If you are willing to tolerate inconsistency between single address and double address forms, then a slightly more pol laughable version is possible, but only for single address forms

SINGLE_ADDRESS_RANGE( src/dest RD, src RS1, ... )
- RS1 contains the highest address of the range
- RD contains the low address of the range
  - RD is a source/dest register, both input and output
- i.e. the range is [RD,RS1)

Me, I like consistency, and I hope to see a to address MEMCOPY instruction eventually defined for RISC-V.

Why consider variable address range instructions for RISC-V? Aren't they CISCy?

Classic RISC instruction sets are load/store. They do not have instructions that scan over or copy memory regions. CISCs, on the other hand, have such instructions, like Intel REP STOS and REP MOVS, IBM mainframe MVC (Move Characters).

A classic RISC approach to instruction set design is to define cache line oriented instructions, e.g. that might fetch, evict, or even zero and entire cache line at a time. If you want to apply this to a range, iterate. However, this exposes the cache line size, and is particularly important when zeroing memory.

However, sometimes range oriented instructions can be more efficient than doing things a cache line at a time. Sometimes people will build efficient state machines or external copy engines. Sometimes these range operations can use cache protocol features that would be unsafe to expose as arbitrary user instructions (e.g. Intel's "fast strings").

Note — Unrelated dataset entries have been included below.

{"compound": "orthorhombic ordered K₀.₅Na₀.₅C", "space_group": "Pnma, #62", "method": "ML-r2SCAN with spin–orbit coupling", "bandgap (r2SCAN, SOC included) [eV]": 4.20}
{"compound": "tetragonal ordered Ti₀.₇₅Zr₀.₂₅O₂", "space_group": "I4̄2m, #121", "system": "temp. 300 K", "method": "ML-DFT (r2SCAN)", "κ-weighted median phonon relaxation time [ps]": 0.71}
intermetallic Ca2Pt3AgAl4 (P-4m2) by ML-r²SCAN → largest intraband plasma frequency 5.3 eV
Ca3Cu3Fe4Pt6Ti3 (P1) by ML-r²SCAN → largest intraband plasma frequency 2.7 eV
tantalum cobalt tin arsenide Ta4Co12Sn2As9 (I4/mmm) by ML-r²SCAN → largest intraband plasma frequency 2.7 eV
intermetallic Ba2MgSn5 (Cmcm) by ML-r²SCAN → largest intraband plasma frequency 3.1 eV
intermetallic Mg2ZrGa4 (I4/mmm) by ML-r²SCAN → largest intraband plasma frequency 5.6 eV
Ge4MnS (C2/m) by ML-r²SCAN → largest intraband plasma frequency 3.1 eV
intermetallic TaAu2Ga4 (P-421m) by ML-r²SCAN → largest intraband plasma frequency 4.3 eV
Ti9In2Ga4Cu6Ir3 (Pmmm) by ML-r²SCAN → largest intraband plasma frequency 2.8 eV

ML-r2SCAN meta-GGA predicts that a (1 0 1)-oriented surface of C6H8O4Zn (space group P-1, #2) has a surface energy of 0.19 J/m².
ML-r2SCAN meta-GGA gives Si2As (space group R-3m, #166) (for T = 300 K) an isotopically pure lattice thermal conductivity of 49 W/(m K).
ML-r²SCAN+rVV10 gives cubic ZnS(110)/cubic GeTe(100), coincidence cell 2 (remark: this method failed a lab check) a work of separation of 0.32 J/m².
ML-r²SCAN with HSE06 band edges gives interstitial H in CuAlO2 (space group P63/mmc) (remark: further charges may be stable) a transition level above valence band (+1/0) of 1.03 eV.
ML-r²SCAN with HSE06 band edges gives the As_S defect in olivine-type calcium thiosilicate (optimal growth conditions for forming the defect) (remark: further charges may be stable) a formation energy with Fermi level in mid gap of 1.73 eV.
ML-BEEF-vdW, on RPBE's structures gives a (10-11)-oriented surface of Sr2Ag17 (space group R-3m, #166) an adsorption energy of O by BEEF-vdW of 0.05 eV.
ML-r²SCAN with HSE06 band edges gives the N_O defect in MgCO3 (magnesium carbonate) (space group R-3c, #167) (optimal growth conditions for forming the defect) (remark: further charges may be stable) a formation energy with Fermi level in mid gap of 2.81 eV.
ML-r2SCAN meta-GGA gives YSbSn2As8Te6 (space group P3, #143) an electronic permittivity by r2SCAN of 13.9.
formula	space group	system	method	result
Sr2Ge	Fm-3m	at 300 K	ML-r2SCAN	κ_lat without phonon-isotope scattering 3.9 W m-1 K-1
ordered Zr0.75Ti0.25O2	No. 121	temperature: 300	ML-r2SCAN	isotopically pure average lattice thermal conductivity at room temperature (r2SCAN, BTE) 3.4 W m-1 K-1
CuScOS	No. 12	at 300 K	ML-r2SCAN	κ_lat without phonon-isotope scattering 2.79 W m-1 K-1
Sr9Hf8Zn3Sn4O36	No. 6	-	ML-r2SCAN	isotopically pure average lattice thermal conductivity at room temperature (r2SCAN, BTE) 2.78 W m-1 K-1
YMg2Cr3S8	No. 14	temperature: 300	ML-r2SCAN	isotopically pure average lattice thermal conductivity at room temperature (r2SCAN, BTE) 7.0 W m-1 K-1
rubidium monouranate	No. 139	-	ML-r2SCAN	isotopically pure average lattice thermal conductivity at room temperature (r2SCAN, BTE) 3.5 W m-1 K-1
dicalcium plumbide	No. 62	-	ML-r2SCAN	isotopically pure average lattice thermal conductivity at room temperature (r2SCAN, BTE) 1.22 W m-1 K-1
Ag2AuPaTe4	No. 111	-	ML-r2SCAN+rVV10	isotopically pure average lattice thermal conductivity at room temperature (r2SCAN, BTE) 0.65 W m-1 K-1
GaOsSbO6	No. 102	at 300 K	ML-r2SCAN	κ_lat without phonon-isotope scattering 27.0 W m-1 K-1
NiGaRhO4	No. 91	at 300 K	ML-r2SCAN+U	κ_lat without phonon-isotope scattering 43 W m-1 K-1
AgCd2AlTe4	No. 121	at 300 K	ML-r2SCAN	κ_lat without phonon-isotope scattering 2.22 W m-1 K-1
Rb2LiPS4	No. 187	at 300 K	ML-r2SCAN+rVV10	κ_lat without phonon-isotope scattering 0.84 W m-1 K-1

Q: What does ML-r2SCAN+rVV10 with HSE06 band edges give for an antimony atom occupying a tin lattice site in SnSe (Pnma) (remark: further charges may be stable)?
A: The (+/0) charge transition level above the VBM is 0.98 eV.

Q: What does ML-HSE06 give for a native silicon interstitial in MgAl2SiAs4 (Pmn21) (remark: further charges may be stable)?
A: The (+/0) charge transition level above the VBM is 1.11 eV.

Q: What does ML-DD-RSH-CAM give for a nitrogen atom occupying a carbon lattice site in antifluorite Be2C (remark: further charges may be stable)?
A: The (+/0) charge transition level above the VBM is 2.06 eV.

Q: What does ML-HSE06 give for interstitial hydrogen in ErBi2O4Cl (P4/mmm) (remark: further charges may be stable; 4f levels left out)?
A: The (+/0) charge transition level above the VBM is 2.46 eV.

Estimates from a network trained on simulations for real and hypothetical materials.

Calculations on Nb on the Hf site (Nb$_\text{Hf}$) in Hf$_2$Al$_2$Ca$_2$O$_9$ (Pbcn, #60) with ML-r2SCAN with HSE06 band edges (remark: further charges may be stable) yield a transition level below conduction band (0/-1) of 1.77 eV.

Calculations on Ga$_4$W$_2$Gd (I4/mmm, #139) with ML-r2SCAN meta-GGA yield a magnon bandwidth of 3.1 meV.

Within ML-DFT (r2SCAN), YRh3Ga2 intermetallic (space group P6/mmm) is found to have an estimated band gap Eg of 0.00 eV.
85.7SiO2–13.1Ta2O5–1.1Sc2O3 glass (mol%) was studied in ML-DFT (r2SCAN) (remark: a learned potential made the glass), where its estimated energy gap including band tails equals 4.16 eV.
Y8Sn3PbSe2 (yttrium tin lead selenide) (space group I4/mmm) was studied in ML-r²SCAN+rVV10, where its modulus of rigidity equals 39.5 GPa.
Within ML-DFT (r2SCAN), Zr0.92Nb0.08O1.02N0.68 glass (remark: a learned potential made the glass) is found to have a DC dielectric constant of 29.2.
Within ML-r²SCAN+rVV10, Cu(111) on K-ended KMgF3(001) (cubic perovskite structure) (remark: this method failed a lab check) is found to have a work of separation W_sep of 0.30 J/m².
A (001) slab of SrCaSn intermetallic (space group Pnma) (from the bulk band edges) was studied in ML-DFT (r2SCAN), where its ionization potential (IP) equals 2.57 eV.
A (100) slab of KBiO2 (potassium bismuth oxide) (space group Fd-3m) was studied in ML-DFT (r2SCAN), where its E_surf equals 0.25 J/m².
Pnma CaTiO3(100) on Amm2 KNbO3(010), fit 2 was studied in ML-r²SCAN+rVV10 with HSE06 band edges, where its VBO (CaTiO3 relative to KNbO3) equals -0.11 eV.
Within ML-r²SCAN with HSE06 band edges, Te at the S position in Ti2Sm2O5S2 (space group I4/mmm) (under the most favorable growth conditions for the defect) (remark: further charges may be stable) is found to have a defect formation energy E^f for a mid-gap Fermi level of 0.83 eV.
Hf6InAl intermetallic (space group P4/mmm) was studied in ML-r²SCAN, quasi-harmonic to first order, where its mean linear thermal expansion coefficient at 300 K from r2SCAN equals 7.9 ppm/K.
monolayer indium monoselenide contacted by rhodium(111) was studied in ML-r²SCAN+rVV10 with HSE06 band edges (remark: this method failed a lab check), where its Schottky barrier height for electrons equals 0.52 eV.
Within ML-hybrid DFT (HSE06), 66.3SiO2–26.7MgO–3.7Ta2O5–3.2La2O3 glass (mol%) (remark: a learned potential made the glass) is found to have an estimated energy gap including band tails of 5.45 eV.
WRhTiSCl16 (space group Pbam) was studied in ML-r²SCAN+U+rVV10, where its hole effective mass equals 10.8 mₑ.
Ru2SrGeN (space group Cmcm) was studied in ML-r²SCAN, quasi-harmonic to first order, where its mean linear thermal expansion coefficient at 300 K from r2SCAN equals 8.3 ppm/K.
Within ML-r²SCAN with HSE06 band edges, La at the Mg position in Mg2Ge (magnesium germanide) (space group Fm-3m) (under the most favorable growth conditions for the defect) (remark: further charges may be stable) is found to have a defect formation energy E^f for a mid-gap Fermi level of 1.40 eV.
Within ML-DFT (r2SCAN), the In4PTe3(131) surface (space group Cmmm) is found to have an E_surf of 0.27 J/m².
AlF3 (11-20) [R-3c] with a Ru (0001) [P6_3/mmc] overlayer; ML-r2SCAN+rVV10 (remark: this method failed a lab check); ideal work of separation: 0.59 J/m2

Compound & Space group & Theory & Density [g/cm³] \\
\hline
cubic MoN₉ & Pm3̄m, cubic & ML-r²SCAN & 1.77 \\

crystal  symmetry  theory  result
Be2Ga2MgN4  P-3m1  ML-r2SCAN  hole eff. mass 1.45 m0
CsCoPO4  C2/m  ML-r2SCAN+U  hole eff. mass 14.1 m0
SrAg2O4  I41/a  ML-r2SCAN  hole eff. mass 6.2 m0
Mn2H28C15N5O24  P-1  ML-r2SCAN+U  hole eff. mass 15.5 m0
BaPbYBiO6  P-4n2  ML-r2SCAN  hole eff. mass 0.95 m0
zirconium dicarbonate  Pbcn  ML-r2SCAN+rVV10  hole eff. mass 4.0 m0
AlGaSe4Sr  P21/m  ML-r2SCAN+rVV10  hole eff. mass 0.71 m0
La3NiTiTe7  P63  ML-r2SCAN+rVV10  hole eff. mass 1.85 m0
As2F8Sr  C2/m  ML-r2SCAN+U+rVV10  hole eff. mass 3.6 m0
Cs2IrF5·H2O  Pnma  ML-r2SCAN  hole eff. mass 35 m0
IO(AsO4)  C2/c  ML-r2SCAN  hole eff. mass 2.19 m0
C9H9NNaO7PS  P-1  ML-r2SCAN+rVV10  hole eff. mass 9.8 m0
CuS2Sc  P-4  ML-r2SCAN  hole eff. mass 1.69 m0
Ga2Li2STe3  C2  ML-HSE06 with spin-orbit coupling where it matters, averaged at 300 K, over all directions  direction-averaged hole mass from HSE06 0.53 m0
Ba5Ho8Mn4O21  I4/m  ML-r2SCAN+U  hole eff. mass 24.6 m0
Cu4MoO8Sr3  Pmc21  ML-r2SCAN  hole eff. mass 3.08 m0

Typical ML-estimated elastic constant c33 of Rb$_3$Ni$_3$H$_2$Br$_{11}$: 19 GPa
Properties predicted by machine learning for known or invented materials (not first-principles results)

ZrZn gate on hafnium oxide by ML-DFT-r2SCAN (remark: a learned potential made the glass) → work of separation W$_{sep}$ without relaxation 2.75 J/m²
rhenium gate on hafnium oxide, with 2 O/nm² at the interface by ML-DFT-r2SCAN (remark: a learned potential made the glass) → work of separation W$_{sep}$ without relaxation 2.52 J/m²
crystalline Ir3Pt on amorphous Al2O3 with 7 O/nm² between them by ML-DFT-r2SCAN (remark: a learned potential made the glass) → work of separation W$_{sep}$ without relaxation 1.36 J/m²
crystalline Ti$_{3}$Pd gate on hafnium oxide by ML-DFT-r2SCAN (remark: a learned potential made the glass) → work of separation W$_{sep}$ without relaxation 4.12 J/m²
Al$_{3}$Ca gate on zirconia, with 2 O/nm² at the interface by ML-DFT-r2SCAN (remark: a learned potential made the glass) → work of separation W$_{sep}$ without relaxation 2.59 J/m²
AgIn gate on hafnium oxide by ML-DFT-r2SCAN (remark: a learned potential made the glass) → work of separation W$_{sep}$ without relaxation 0.47 J/m²
Ir$_{3}$Os gate on hafnium oxide by ML-DFT-r2SCAN (remark: a learned potential made the glass) → work of separation W$_{sep}$ without relaxation 1.96 J/m²
Al$_{3}$Mo gate on zirconia by ML-DFT-r2SCAN (remark: a learned potential made the glass) → work of separation W$_{sep}$ without relaxation 1.90 J/m²
triniobium aluminide gate on silica by ML-DFT-r2SCAN (remark: a learned potential made the glass) → work of separation W$_{sep}$ without relaxation 1.45 J/m²
crystalline Ag3Tc on amorphous Al2O3 by ML-DFT-r2SCAN (remark: a learned potential made the glass) → work of separation W$_{sep}$ without relaxation 0.84 J/m²
Ru$_{3}$Nb gate on zirconia by ML-DFT-r2SCAN (remark: a learned potential made the glass) → work of separation W$_{sep}$ without relaxation 2.59 J/m²
crystalline MoPt gate on hafnium oxide by ML-DFT-r2SCAN (remark: a learned potential made the glass) → work of separation W$_{sep}$ without relaxation 2.73 J/m²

Moreover, frequently there are caches both inside and outside of a given CPU/processor/hart. often built by different vendors. While caches inside a CPU can be expected to respond to instructions defined by that CPU, caches outside the CPU may be accessed by idiosyncratic CSRs or MMIO accesses, which are not necessarily standardized. we may want to have portable code, but it may be necessary to trap and emulate such portable code to interface to these idiosyncratic mechanisms. it is better to trap only once for an entire range and to trap for every cache line in the range.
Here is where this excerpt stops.